ABOUT THIS TASK:
Search the entries below for "Calculations" and copy each matching line.
******************************
{"compound": "Cl substituting for Al at the metastable form of the coincidence interface of IrAl(110) with O-terminated α-quartz SiO2(0001)", "system": "one solute per 1.27 nm² of interface, lattice-matched at 10:6 surface cells with a 0° twist, mismatch strain of 1.4% and -0.6% taken up by SiO2", "method": "DFT-r2SCAN", "remark": "not checked against measurements; an idealized interface, with no sites tried inside the SiO2; the partner has distorted; the clean interface may be only metastable; the host has moments that may be an artifact; a lower, rearranged form isn't counted; the conductor would break within itself first; the fracture surfaces are metastable; the bare oxygen-rich face may have a lower form", "free-surface segregation energy from a substitutional site in bulk IrAl (negative if bound), solute on the IrAl fracture surface [eV]": -8.63}
{"compound": "Al-for-Ir substitution at the CSL interface of IrAl(110) and WC-type TaN(0001) (Ta-terminated)", "system": "Γ = 1/1.14 nm⁻² (antisite atoms), 9:16 surface-cell registry, azimuthal rotation 5.9°, TaN strained -0.4% and -4.2%", "method": "DFT-r2SCAN", "remark": "not checked against measurements; an idealized interface, with no sites tried inside the TaN; the host has moments that may be an artifact; the conductor would break within itself first", "free-surface segregation energy from a substitutional site in bulk IrAl (negative if bound) (antisite atom on the TaN fracture surface) [eV]": -0.82}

DFT results

| crystal | space group | system | functional | remark | result | experimental value |
|---|---|---|---|---|---|---|
| Mg4Ta2WAu5 | P4/mmm | - | PBEsol | - | bulk elastic modulus 122 GPa | - |
| monoclinic Os2GeSi | #4 | - | HSE06 | - | calculated direct gap E_g^dir 1.07 eV | - |
| monoclinic Zr8Re | #12 | (20-1) surface plane | r2SCAN | perhaps lowered by a distortion | E_surf 1.70 J m⁻² | - |
| monoclinic ScHf4Ir3Pt2Sn2Bi2Te | #8 | - | Meep, on r2SCAN with the gap of HSE06 | - | polarization extinction ratio (PER) of the wire grid at 365 nm 61.1 dB; transmission of the wire grid at 365 nm 57 % | - |
| cubic Ca4MgNi | #216 | - | r2SCAN | - | enthalpy of formation -0.04 eV per atom | - |
| hexagonal KAu5 | #191 | (20-21) surface plane | r2SCAN | - | work function φ 4.04 eV | - |
| monoclinic Rb4Zn9Sb14 | #15 | - | HSE06 | - | calculated bandgap energy 0.00 eV | - |
| tetragonal MgZnP4 | #76 | - | HSEsol | - | high-frequency relative permittivity 7.62; lowest optical phonon frequency at Γ 53 1/cm; highest Γ-point phonon frequency including LO–TO splitting 494 1/cm | - |
| monoclinic Sr2Bi2ZnTi3O12 | #8 | (11-1) surface plane | r2SCAN | - | E_surf 1.08 J m⁻² | - |
| monoclinic Na2Ni2Co3AlO12 | #12 | - | r2SCAN | - | calculated bandgap energy 0.00 eV | - |
| orthorhombic KCuS2 | #63 | - | HSE06 | - | calculated direct gap E_g^dir 1.88 eV | - |
| rhombohedral titanium disulfide (TiS2) | #166 | - | r2SCAN+D4 | - | V/N 20.1 Å³/atom | TiS2 (C2/m): volume = 39.12 Å³/atom (diffraction) |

Simulation summary

formula & symmetry & theory & E_f [eV per atom] \\
\hline
SnNi2Ba2SbGe4 & Amm2, #38 & r²SCAN & -0.45 \\
Al2Hg2Sr & I4/mmm, #139 & RPA@r2SCAN & -0.32 \\
Sn4O & Pm-3m, #221 & HSE & -0.09 \\
Pb3STeSe & Cmcm, #63 & r²SCAN & -0.58 \\
Zr2GaN & R-3m & r2SCAN+D3(BJ)-ATM & -1.27 \\
YAlH6 & R-3m & GGA-PBEsol & -0.18 \\
SnRaO3 & Pm-3m, #221 & OFR2 & -2.26 \\
Cr3Rb3Te5S & Cm, #8 & GGA-PBEsol & -0.53 \\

Computed values

[PBE] Ga4AlIn3Sb8 (R3m) (remark: doubtful: it includes the strain energy of another functional's geometry): energy of mixing ΔE_mix (reference states: GaAlSb2 and GaInSb2, both in space group R3m) = 2.791 meV atom⁻¹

Computed values

With r2SCAN+D3(BJ)-ATM, we obtain for the (010) surface plane of Cu₃O₂F₂ [P2₁/c, no. 14] (12.0 Å thin film) an electron affinity of 5.22 eV.
Calculations on the (010) surface plane of ordered ZnS₀.₆Se₀.₄ [Imm2, no. 44] (9.7 Å thin film) with sX-LDA yield an electron affinity of 3.64 eV.
With HSE12s, we obtain for a two-dimensional (2D) nanosheet of Li₂TeI₆ [R-3, no. 148] (1 monolayer) an electron affinity of 4.13 eV.
Calculations on a N atom occupying a P lattice site (NP) in a sheet of P₂WO₈ (1 in every 6 substituted) with hybrid DFT (HSE06) (remark: doubtful) yield an electron affinity of 8.07 eV.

{"formula": "clean a-InGaZnO4 slab", "case": "surface Zn atom (bonded to 4 O; 1.7 Å below the adsorbate-free surface's top heavy atom) beside reacted ZnEt2 (split into C2H5Zn (on O) and C2H5 (on In)), adsorbed at an areal density of 0.86/nm²", "xc": "PBEsol ΔSCF on r2SCAN+rVV10 geometries", "remark": "its lab check passed, but had no case like this; one small patch, and a learned potential made the glass; its calibration, in a metal, may not carry over; other products may be lower", "BE(Zn 2p3/2) relative to E_vac of the surface prior to adsorption (single-line experimental calibration) [eV]": 1027.40}
{"formula": "ZnO(0001) (wurtzite, hydroxylated, 5.6 bridging OH/nm²)", "case": "surface Zn atom (bonded to 4 O; 1.4 Å below the surface's top heavy atom; one of 6 alike)", "xc": "PBEsol ΔSCF on r2SCAN+rVV10 geometries", "remark": "the slab has an unscreened polarization field; its calibration, in a metal, may not carry over", "Zn 2p3/2 core-electron binding energy (CEBE) relative to vacuum after calibration to a single measured line [eV]": 1024.34}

{"formula": "MgPd2Tl", "sg": "Fm-3m", "case": "(110) surface", "xc": "r²SCAN+rVV10", "vacuum work function [eV]": 4.32}
{"formula": "La5Tl3", "sg": "I4/mcm", "case": "(211) surface", "xc": "PBE", "vacuum work function [eV]": 2.71}
{"formula": "CsNi2Se2", "sg": "I4/mmm", "case": "(001) surface", "xc": "PBE", "vacuum work function [eV]": 1.20}
{"formula": "AuReHf₂", "sg": "Fm3̄m", "case": "(311)-oriented surface", "xc": "r²SCAN+rVV10", "vacuum work function [eV]": 3.80}
{"formula": "Na2Mg2Hf6Tc5", "sg": "I4/mmm", "case": "(001) surface", "xc": "r²SCAN+rVV10", "vacuum work function [eV]": 2.92}
{"formula": "MgCu2-type Ru₂Th", "case": "(100)-oriented surface", "xc": "PBE", "vacuum work function [eV]": 3.53}
{"formula": "tetragonal Ni₂BaAs₂", "sg": "I4/mmm", "case": "(101)-oriented surface, non-spin-polarized", "xc": "r2SCAN", "vacuum work function [eV]": 4.13}
{"formula": "RuTa₈Th", "sg": "P4/nmm", "case": "(001)-oriented surface", "xc": "r2SCAN", "vacuum work function [eV]": 3.39}
{"formula": "Pd₄SrNa", "sg": "Cmmm", "case": "(130)-oriented surface", "xc": "LDA", "vacuum work function [eV]": 3.16}
{"formula": "TaLaN₂", "sg": "P4/nmm", "case": "(001)-oriented surface", "xc": "PBE", "vacuum work function [eV]": 3.25}
{"formula": "HfOs", "sg": "Pm-3m", "case": "(110) surface", "xc": "PBE", "vacuum work function [eV]": 4.45}
{"formula": "Ir₂NaAs₂", "sg": "I4/mmm", "case": "(001)-oriented surface", "xc": "r2SCAN", "vacuum work function [eV]": 1.97}
{"formula": "IrLi₂", "sg": "P6/mmm", "case": "(213̄0)-oriented surface", "xc": "PBE", "vacuum work function [eV]": 3.59}
{"formula": "AgTe", "sg": "Fm3̄m", "case": "(100)-oriented surface", "xc": "r2SCAN", "vacuum work function [eV]": 5.01}
{"formula": "BiRhLi", "sg": "Pnma", "case": "(101)-oriented surface", "xc": "r²SCAN+rVV10", "vacuum work function [eV]": 3.86}
{"formula": "ordered Ba₀.₅Sr₀.₅Cu₄", "sg": "Cmcm", "case": "(010)-oriented surface", "xc": "PBE", "vacuum work function [eV]": 2.30}
{"formula": "RbIrGe", "sg": "Cmcm", "case": "(010) surface", "xc": "r2SCAN", "vacuum work function [eV]": 1.77}
{"formula": "Ag₄Sc", "sg": "I4/m", "case": "(121)-oriented surface", "xc": "r²SCAN+rVV10", "vacuum work function [eV]": 4.32}
{"formula": "AgPdBa₂", "sg": "P2₁/m", "case": "(001)-oriented surface", "xc": "r2SCAN", "vacuum work function [eV]": 1.95}
{"formula": "BiZr", "sg": "Cmcm", "case": "(041)-oriented surface", "xc": "r2SCAN", "vacuum work function [eV]": 4.15}
{"formula": "Sn₂TlAs₂", "sg": "R3̄m", "case": "(101̄4)-oriented surface", "xc": "r²SCAN+rVV10", "vacuum work function [eV]": 4.48}
{"formula": "CeLa", "sg": "P4/nmm", "case": "(001)-oriented surface", "xc": "PBE", "vacuum work function [eV]": 2.88}
{"formula": "AuCaAs", "sg": "P6₃/mmc", "case": "(101̄1)-oriented surface", "xc": "PBE", "vacuum work function [eV]": 3.19}
{"formula": "B2 AuY", "case": "(100)-oriented surface", "xc": "PBE", "vacuum work function [eV]": 4.12}
{"formula": "MoH2", "sg": "P63mc", "case": "(11-20) surface", "xc": "r²SCAN+rVV10", "vacuum work function [eV]": 4.22}
{"formula": "In₃Zr", "sg": "I4/mmm", "case": "(112)-oriented surface", "xc": "r²SCAN+rVV10", "vacuum work function [eV]": 3.99}
{"formula": "AuYSi", "sg": "P6₃/mmc", "case": "(101̄2)-oriented surface", "xc": "r2SCAN", "vacuum work function [eV]": 3.98}
{"formula": "Al₂CaSi₂", "sg": "P3̄m1", "case": "(0001)-oriented surface", "xc": "PBE", "vacuum work function [eV]": 4.37}
{"formula": "Ga₃Nb₂Hf₃", "sg": "P6₃/mcm", "case": "(213̄0)-oriented surface", "xc": "r2SCAN", "vacuum work function [eV]": 4.19}
{"formula": "Ag₁₁Sb", "sg": "R3̄m", "case": "(0001)-oriented surface", "xc": "r2SCAN", "vacuum work function [eV]": 4.37}
{"formula": "AuPtTi", "sg": "P4/nmm", "case": "(110)-oriented surface", "xc": "r2SCAN", "vacuum work function [eV]": 4.77}
{"formula": "Al₃AuIr₅Zr", "sg": "I4/mmm", "case": "(118)-oriented surface", "xc": "r2SCAN", "vacuum work function [eV]": 4.91}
******************************
WRITTEN ANSWER:
Calculations on the (010) surface plane of ordered ZnS₀.₆Se₀.₄ [Imm2, no. 44] (9.7 Å thin film) with sX-LDA yield an electron affinity of 3.64 eV.
Calculations on a N atom occupying a P lattice site (NP) in a sheet of P₂WO₈ (1 in every 6 substituted) with hybrid DFT (HSE06) (remark: doubtful) yield an electron affinity of 8.07 eV.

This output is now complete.